## WHAT TO DO
1) List the three kinds of glass products that the text on glass names in its sentence starting "The range covers".
2) According to the text on glass, which year did the United Nations decide to make the International Year of Glass?

## STUDY TEXT

┄┄┄┄┄┄┄┄┄┄

Can we imagine our life without glass ? – International Year of Glass
One can easily ignore and not appreciate hardly visible things. This is the case with glass. No wonder: in everyday life, who pays attention to a uniform sheet of transparent mass? The view and natural light are what matter. We appreciate windows, and glass in particular, only when they are missing or defective. In order to raise awareness of the role of glass in our lives, the United Nations decided to make 2022 the International Year of Glass. But there is more to it – glass is already the guardian of our comfort, but the increasing environmental requirements place it among the most important materials of a better future.
Interestingly enough, this natural material has been used since ancient times. Naturally, it occurs as lumps of tektite, a mineral of unknown origin, which occurred on the Earth long before homo sapiens. Still, the history of glass is primarily a story about ingenious humans. Although the evidence of this material production dates back to ancient Mesopotamia 3,500 years ago, the first products made of mass we could call glass originated from 9,000 years ago. Since ancient Mesopotamia, a number of technologies have been developed, improving product aesthetics and our comfort and determining social status. The range covers jewellery and small vessels made of blown glass in Ancient Egypt glassworks and the currently known six or over nine metres long flat glass Jumbo sheets used for construction.

┄┄┄┄┄┄┄┄┄┄

## STORED DATA
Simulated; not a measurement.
{"formula": "La3AgSnSe7", "space_group": "P6_3", "property": "piezoelectric response", "method": {"name": "r²SCAN+rVV10, from the Berry phases and stresses of strained cells, the Born charges and the vibrations at Γ, at 0 K, with the response to a field in r²SCAN", "program": "dft", "known_error": "In our tests of r²SCAN on three crystals like wurtzite, d₃₃ was 2 to 20% from the measured one, and a soft crystal's coefficients, or those whose electrons' and atoms' parts largely cancel, can be much further off."}, "notes": ["The coefficients are the independent ones of one domain, in Voigt's notation, with x along a and y in the plane of a and b. e is for a held strain, and d for a free crystal.", "The values leave out spin–orbit coupling.", "The remaining notes are on the crystal's structure and ground state.", "r²SCAN+rVV10 puts Cu's and Ag's filled d levels too high, so such a compound's gap is typically 0.6 to 1.1 eV too narrow, and can close."], "values": {"largest_longitudinal_e_C_per_m2": 0.81, "largest_longitudinal_d_pC_per_N": 20.4, "largest_shear_d_pC_per_N": 24.7, "size_of_hydrostatic_d_pC_per_N": 0.1, "largest_longitudinal_g_mV_m_per_N": 111, "largest_thickness_coupling_k2_percent": 4.7, "largest_shear_thickness_coupling_k2_percent": 6.9, "largest_clamped_film_e31f_C_per_m2": 0.82, "largest_harvesting_figure_GPa": 4.0, "e_C_per_m2": {"e14": 0.06, "e15": 0.17, "e31": 0.4, "e33": -0.81}, "d_pC_per_N": {"d14": 1.9, "d15": 5.6, "d31": 10.2, "d33": -20.4}, "elastic_constants_GPa": {"C11": 93.4, "C12": 31.0, "C13": 42.5, "C33": 81.8, "C44": 29.5}}, "structure": {"cell": {"a": 10.839, "c": 6.26}, "sites": [["Ag", "2a", 0, 0, 0], ["La", "6c", 0.1347, 0.3576, 0.4409], ["Sn", "2b", "1/3", "2/3", 0.8586], ["Se", "2b", "1/3", "2/3", 0.2558], ["Se", "6c", 0.0886, 0.5734, 0.6914], ["Se", "6c", 0.1037, 0.2691, 0.9628]], "relaxed_in": "r²SCAN+rVV10", "starting_structure": "a calculated one from the Materials Project"}, "ground_state": {"method": "r²SCAN+rVV10", "program": "dft", "energy_above_hull_meV_per_atom": 0, "magnetic_order": "none"}, "notes_on_the_results": {"notes": ["The longitudinal e is largest in size along c, at −0.81 C/m². Of that, −0.11 comes from the electrons with the atoms held, and −0.70 from the atoms' shifts, to which the vibration at 112 cm⁻¹ (48% Se and 43% La, by kinetic energy) gives −0.62.", "A plate's most nearly longitudinal thickness vibration has a coupling k² of up to 4.7%, with the plate's normal along c. Along it, the static permittivity with the cell held is 18.0, and the stiffness against stretching is 82 GPa. A shear thickness vibration's k² is up to 6.9%, with the normal along any direction 33° from c. Its motion is along (x, y, z) = (0.80, −0.02, −0.60) if the normal lies between x and z, with an e of 0.52 C/m² in size and a stiffness at zero field of 23.3 GPa. The static permittivity along that normal is 17.4.", "In a film that its substrate holds in the plane, the transverse coefficient e₃₁,f, which is the charge on its faces for a stretch in the plane, is up to 0.82 C/m² in size, with the film's normal along c. With that normal, e₃₁,f is +0.82 C/m² for any stretch in the plane. Of the +0.82, +0.08 comes from the electrons with the atoms held, and +0.74 from the atoms' shifts. The harvesting figure e₃₁,f²/ε is up to 4.0 GPa, with the normal along c, where the film's relative permittivity is 18.9.", "In size, the largest longitudinal d is 20.4 pC/N, along c. The largest voltage coefficient g of a plate with electrodes on its faces, which is d over the free crystal's permittivity, both along its normal, is 111 mV m/N, along c. The largest shear coefficient of any cut is 24.7 pC/N in size, with the field along any direction 34° from c, and the shear in a plane that contains the field. The hydrostatic coefficient, which is the polarisation that an equal pressure on all sides gives, is 0.1 pC/N in size. For a field along the polar axis, in whichever sense gives the larger result, the least of the three principal strain coefficients is −10.2 pC/N."]}, "run_times": {"this_property": ["r²SCAN+rVV10 finite-difference Γ-point phonons with their ground state (24 atoms, 45 k-points): 12 min on 16 vCPUs (AMD EPYC).", "r²SCAN DFPT permittivity and Born charges with their ground state (24 atoms, 45 k-points, further k-points of its own for the field's response): 2.8 min on 16 vCPUs (AMD EPYC).", "r²SCAN+rVV10 single point with Berry-phase polarisation, 5 runs (24 atoms, 54 k-points): 2.5 to 4.5 min each on 16 vCPUs (AMD EPYC), summing to 18 min.", "Together these used 8.7 vCPU-hours."]}}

┄┄┄┄┄┄┄┄┄┄

## SOLUTIONS TO EACH TASK
1)
- jewellery
- small vessels made of blown glass
- flat glass Jumbo sheets

2) 2022